Fin: The chilling threat against a movie theater by a Florida mayor
Fake movie news has consequences, way too many Boston sports docuseries, the Rizzler and Michael Corleone, and other items in this week’s notes column.
Almost exactly two months ago, I wrote about how when it comes to controversial movies, especially when they’re about some aspect of the Israeli-Palestinian conflict, I am firmly on Team Show All the Films.
When there is an effort to cancel or block a one-off screening or an ongoing engagement of a film because of the content of the film or the position it takes on that particular conflict, I will always stand against it.
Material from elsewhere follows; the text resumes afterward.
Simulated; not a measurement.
{"formula": "Rb2KTlCl4", "space_group": "P2/m", "property": "electric field gradients and quadrupole couplings", "method": {"name": "r²SCAN+rVV10", "program": "dft", "known_error": "In our tests on 74 crystals, 83 quadrupole couplings of various elements lay typically 10% from the measured ones, and within 25% four times in five, though small ones can be far off."}, "notes": ["The gradients are for atoms at rest. Vzz is the tensor's principal value of largest size. A coupling is the size of eQVzz/h, for the isotope's tabulated quadrupole moment Q (Stone, IAEA, INDC(NDS)-0833, 2021). A site's number counts its element's sites in the structure's order.", "Spin–orbit coupling is left out, which can move the gradients at and beside Tl. In our tests it moved some heavy elements' by next to nothing, and Bi's in Bi₂Se₃ by over half.", "We haven't compared a gradient at Tl with measurement, so the known error doesn't cover it.", "The remaining notes are on the crystal's structure and ground state.", "Without spin–orbit coupling, the gap in r²SCAN+rVV10 of a halide of Tl or Pb is typically about 10% too narrow.", "With spin–orbit coupling a gap in r²SCAN+rVV10 is usually too narrow, so it needn't be nearer the real one than the gap without."], "caution": "Some of these results are doubtful; see the notes after them.", "values": {"sites": {"Rb1": {"Vzz_1e21_V_per_m2": -0.91, "asymmetry": 0.25, "isotope": "87Rb", "quadrupole_coupling_size_MHz": 2.95, "highest_NQR_line_MHz": 1.49}, "Rb2": {"Vzz_1e21_V_per_m2": -0.77, "asymmetry": 0.39, "isotope": "87Rb", "quadrupole_coupling_size_MHz": 2.47, "highest_NQR_line_MHz": 1.27}, "K": {"Vzz_1e21_V_per_m2": 0.33, "asymmetry": 0.23, "isotope": "39K", "quadrupole_coupling_size_MHz": 0.483, "highest_NQR_line_MHz": 0.243}, "Tl": {"Vzz_1e21_V_per_m2": 1.34, "asymmetry": 0.9}, "Cl1": {"Vzz_1e21_V_per_m2": 0.82, "asymmetry": 0.06, "Vzz_axis": "along its bonds to Rb and Tl", "isotope": "35Cl", "quadrupole_coupling_size_MHz": 1.62, "highest_NQR_line_MHz": 0.812}, "Cl2": {"Vzz_1e21_V_per_m2": -0.78, "asymmetry": 0.2, "Vzz_axis": "along its bonds to K and Rb", "isotope": "35Cl", "quadrupole_coupling_size_MHz": 1.55, "highest_NQR_line_MHz": 0.778}}}, "structure": {"cell": {"a": 7.845, "b": 4.54, "c": 7.891, "beta": 109.41}, "sites": [["Rb", "1a", 0, 0, 0], ["Rb", "1f", 0, 0.5, 0.5], ["K", "1e", 0.5, 0.5, 0], ["Tl", "1g", 0.5, 0, 0.5], ["Cl", "2m", 0.2608, 0, 0.7577], ["Cl", "2n", 0.2576, 0.5, 0.2478]], "relaxed_in": "r²SCAN+rVV10", "starting_structure": "a calculated one from the Alexandria database"}, "ground_state": {"method": "r²SCAN+rVV10", "program": "dft", "energy_above_hull_meV_per_atom": 14, "magnetic_order": "none"}, "notes_on_the_results": {"notes": ["By Löwdin's projections, Cl1's p orbital along the axis of Vzz holds 1.88 electrons, and the two across it 1.93 each on average; Cl2's p orbital along the axis of Vzz holds 1.93 electrons, and the two across it 1.88 each on average. These counts move charge from anions to cations, so they compare only between sites with like neighbours, and to about 0.03 electron. In our tests an imbalance of under 0.2 electron followed the gradient poorly.", "Where the asymmetry is near 1, Vzz's sign and axis say little."]}, "run_times": {"this_property": ["r²SCAN+rVV10 single point with electric field gradients (8 atoms, 128 k-points): 23 s on 4 vCPUs (Intel Xeon).", "r²SCAN+rVV10 single point (8 atoms, 128 k-points): 22 s on 4 vCPUs (Intel Xeon).", "Together these used 3.0 vCPU-minutes."]}}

This is true of the recent effort to cancel September 5 at the Alamo Drafthouse in Brooklyn, the various efforts to cancel on-campus showings of the Israel-skeptical documentary Israelism, and numerous other such controversies, both before and since October 7.
On Wednesday night, I attended a preview showing for the Israeli Film Festival of Philadelphia for a story I’m writing for next week. In case you don’t remember, last spring, anti-Israel protesters picketed that festival and even got a showing of a movie canceled at the Bryn Mawr Film Institute before a court intervened to force the screening to go ahead. This festival is going forward this year, although at different venues.
While scrolling my phone while waiting for the movie to start, I noticed a truly horrifying news story out of Florida: Per the Miami Herald, the mayor of Miami Beach wrote a letter demanding a local independent theater called O Cinema pull its engagement of No Other Land, the joint Israeli/Palestinian film that just won the Oscar for Best Documentary Feature. The theater, to their credit, refused the demand- and now the mayor, Steven Meiner, is threatening to end the lease of the O Cinema, which is owned by the city and leased to the theater organization.
This is absolutely vile and crosses a line that none of the above-mentioned controversies has, into full-on government censorship. For a government official to attempt to dictate what a movie theater can and can’t show is Soviet stuff, the sort of thing that I thought First Amendment law had definitively made a thing of the past in America. I expect a court order to go against Meiner and put a swift end to the affair.
Beyond the legality, this is just plain anti-art. It’s book-burning. It’s attempting to suppress ideas you don’t like with government force.
The consequences of fake movie news
Just over a year ago, I wrote here about a particularly stupid bit of fake movie news: That Disney was eying Ayo Edebiri to star in a new reboot of the Pirates of the Carribean series. The sourcing for this rumor was almost comically thin- “noted scooper Daniel ‘DanielRPK’ Richtman” raised it on his paywalled Patreon, which was “relayed from beyond the paywall” by something called Hollywood Handle.